In “Letters of Your Name,” Jacob Ungerleider sits inside that storm with devastating grace, tracing the absurd, tender, all-too-human ways we try to make sense of a feeling long after the person attached to it has gone. Gentle, dreamy, and disarmingly raw, the song is a brooding piano-led reverie that lets heartbreak sound both achingly beautiful and almost painfully alive.

I would always wait for you
never really knowing
what you’re going through
it’s a quest for several answers,
all to be made true
‘til every word is true
half alive and scatterbrained
never quite believing that you went away
yeah it’s hardly heart I’m breaking,
but it falls apart the same
behind the horse-drawn
letters of your name
Atwood Magazine is proud to be premiering “Letters of Your Name,” the latest single and music video from Jacob Ungerleider’s upcoming debut album Congratulations, out June 26 via 2 Heads / Sipsman Projects. Written by Ungerleider and produced by Jenn Wasner and Ungerleider, with additional production by Adrian Olsen, the song introduces a Los Angeles-based songwriter stepping fully into his own light after years spent lending his gifts to other people’s music – a sideman, pianist, and quiet force now making room for the sad, sweet, wryly wounded songs he might once have kept to himself.
Ungerleider’s story has the glow of a song passed hand to hand before finally finding its way into the world. A Virginia-born pianist who grew up in rural Vermont and moved west after crossing paths with Alan Good Parker while touring with Natalie Prass, he had been writing for years before Wasner – of Flock of Dimes, Wye Oak, and Bon Iver fame – heard his demos and felt they needed a life beyond private text threads and home recordings. That encouragement became Congratulations: A beautiful, bittersweet collection of songs that blur heartbreak and humor, self-doubt and self-awareness, bedroom-pop intimacy and full-bodied emotional release.

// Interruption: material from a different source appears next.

{"title": "Selective deposition: Ti(NMe₂)₄ [tetrakis(dimethylamido)titanium] on a layer of the inhibitor AcOH [acetic acid] on bare Ru(0001)", "layer": {"each_molecule_binds_by": "AcOH → C₂H₃O₂* + ½ H₂", "molecules_in_the_full_cell": 12, "molecules_per_nm2": 7.6, "note": "The layer is taken as given here, whether or not it would form and last at a process's temperature."}, "notation": "A star marks what is bound to the surface, and an inhibitor's group is written as its formula in square brackets.", "series": [{"series": "Selective deposition: Ti(NMe₂)₄ [tetrakis(dimethylamido)titanium] on a layer of AcOH [acetic acid] on each surface", "what_changes": "the surface"}, {"series": "Selective deposition: each precursor on a layer of AcOH [acetic acid] on bare Ru(0001)", "what_changes": "the precursor"}, {"series": "Selective deposition: Ti(NMe₂)₄ [tetrakis(dimethylamido)titanium] on a layer of each inhibitor on bare Ru(0001)", "what_changes": "the inhibitor"}], "method": {"slab": "The slab was cut from the bulk crystal, with 4 atomic layers. The lowest 2 are held at the bulk's places. Its pattern was then repeated in a wider cell. Learned potentials proposed the layer's packing. For this record DFT relaxed all but the 50 held atoms of the slab's 184 (Ru₁₀₀C₂₄H₃₆O₂₄), in a periodic cell of 13.49 by 13.49 Å at 120° (1.57 nm²) that is 32.5 Å high. Those atoms and that height are the full layer's.", "dft": "Plane-wave PAW DFT, with a cutoff of 540 eV (around which the plane waves fade out), a 2×2 mesh of k-points shifted from Γ by 0.5 and 0.5 of a step, Gaussian smearing of 0.2 eV and a dipole correction. Each gas is one molecule in a box, at the same cutoff. Structures were converged on r²SCAN+rVV10's own forces, to 0.05 eV/Å, or at worst 0.1, unless a doubt says otherwise, by our optimiser, in which a learned potential only chooses the next point. Each energy is then a single point with a search for lower electronic states, magnetic ones included. The values in optB88-vdW and rev-vdW-DF2 are such single points on r²SCAN+rVV10's structures, and not those methods' own minima or saddles. The values on a finer k-mesh are single points on the same structures.", "search": "The structures were proposed by the potential PET-MAD (PET-MAD-S 1.6, learned from r²SCAN without spin), with D3(BJ) added. For binding, the whole precursor was dropped on the layer from up to 24 starts, and the lowest were briefly annealed with the layer. A reaction's own start counts as bound too, unless the potential's way in to it has a hump that would hinder it. A lower start behind such a hump is noted, or listed as a reaction if it binds by over 1.8 eV. Each search's energies count from the lowest, in DFT, of a few forms of the layer alone, among them any lower one that it had itself made. These reactions were searched, unless a note says otherwise: the sort that is fastest on the clean face and up to two others, at the roomiest places that the layer leaves, and the likeliest of a few sorts of attack on the inhibitor. For each, the precursor was lowered into the layer from up to 24 starts, held with its bonds half made, and annealed. The lowest structures were climbed to saddles, or scanned along those bonds. Where the top was low, the precursor was also drawn back out by stages, to look for a higher point on its way in. DFT then converged the best path's top and its products, but didn't follow the path between them. A saddle has a negative curvature in DFT along the reacting bonds, and may have soft unstable motions besides. Where none was reached, the top is a structure that springs held, without the springs' energy, which can lie above or below the true saddle. Where the way in has a top too, the values are for the one whose free energy at 500 K is estimated to be higher, and each rate takes whichever is higher by its own method and temperature. A second learned potential also annealed some of the best structures, and its structure is used where DFT found that clearly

With “Letters of Your Name,” Ungerleider gives that world one of its most tender, elegantly radiant centerpieces.
The song aches, but it also smirks at its own ache; it grieves, but it doesn’t let grief become grandiose. Instead, it follows a mind circling the same few symbols again and again, trying to find a new shape for an old feeling – and discovering, maybe, that even language has its limits.
The song opens in a state of suspended devotion, Ungerleider’s voice drifting over piano with a tenderness that feels almost reluctant to disturb the air around it. “I would always wait for you / never really knowing what you’re going through,” he sings, and already “Letters of Your Name” is caught between patience and powerlessness – between the desire to understand another person and the painful truth that understanding can’t always be forced into being. His delivery is soft but deeply expressive, carrying each phrase with a smoky sweetness that gives the song its first ache: Here is a narrator still reaching, still listening, still trying to turn absence into answer.
By the time he reaches “half alive and scatterbrained / never quite believing that you went away,” that ache has begun to blur into disorientation. The language is plainspoken, but the feeling behind it is anything but simple: Grief arrives not as a clean break, but as a strange, half-lit condition – a life continuing while the mind lingers elsewhere. And then comes the song’s first truly arresting image, “behind the horse-drawn letters of your name,” a phrase that gives the whole track its strange, bruised magic. The name becomes both symbol and burden, a procession of memory moving slowly through him, carrying with it every unresolved feeling he can’t quite explain before the chorus arrives with its wry, self-lacerating confession: “oh my god it’s a man trying to understand the rules of yet another game.”
oh my god it’s a man trying to understand
the rules of yet another game
playing his hand too soon
and praying for a lucky break
with the letters of your name
the pain behind my missing tooth
better than the shit
we put each other through
it’s hardly worth explaining,
but if you want me to
I’ll use the same old letters
that i stole from your room

For Ungerleider, that emotional charge lives inside the letters themselves – the small, ordinary units of language that somehow come to hold an entire history.
“It’s about the ways we relate to language,” he tells Atwood Magazine. “A combination of letters can take on a meaning far more complex (arguably) than any combination of letters could describe. This is not a new idea. They can trigger memories, anxiety, boredom or absurdity. Or nothing. I don’t know.”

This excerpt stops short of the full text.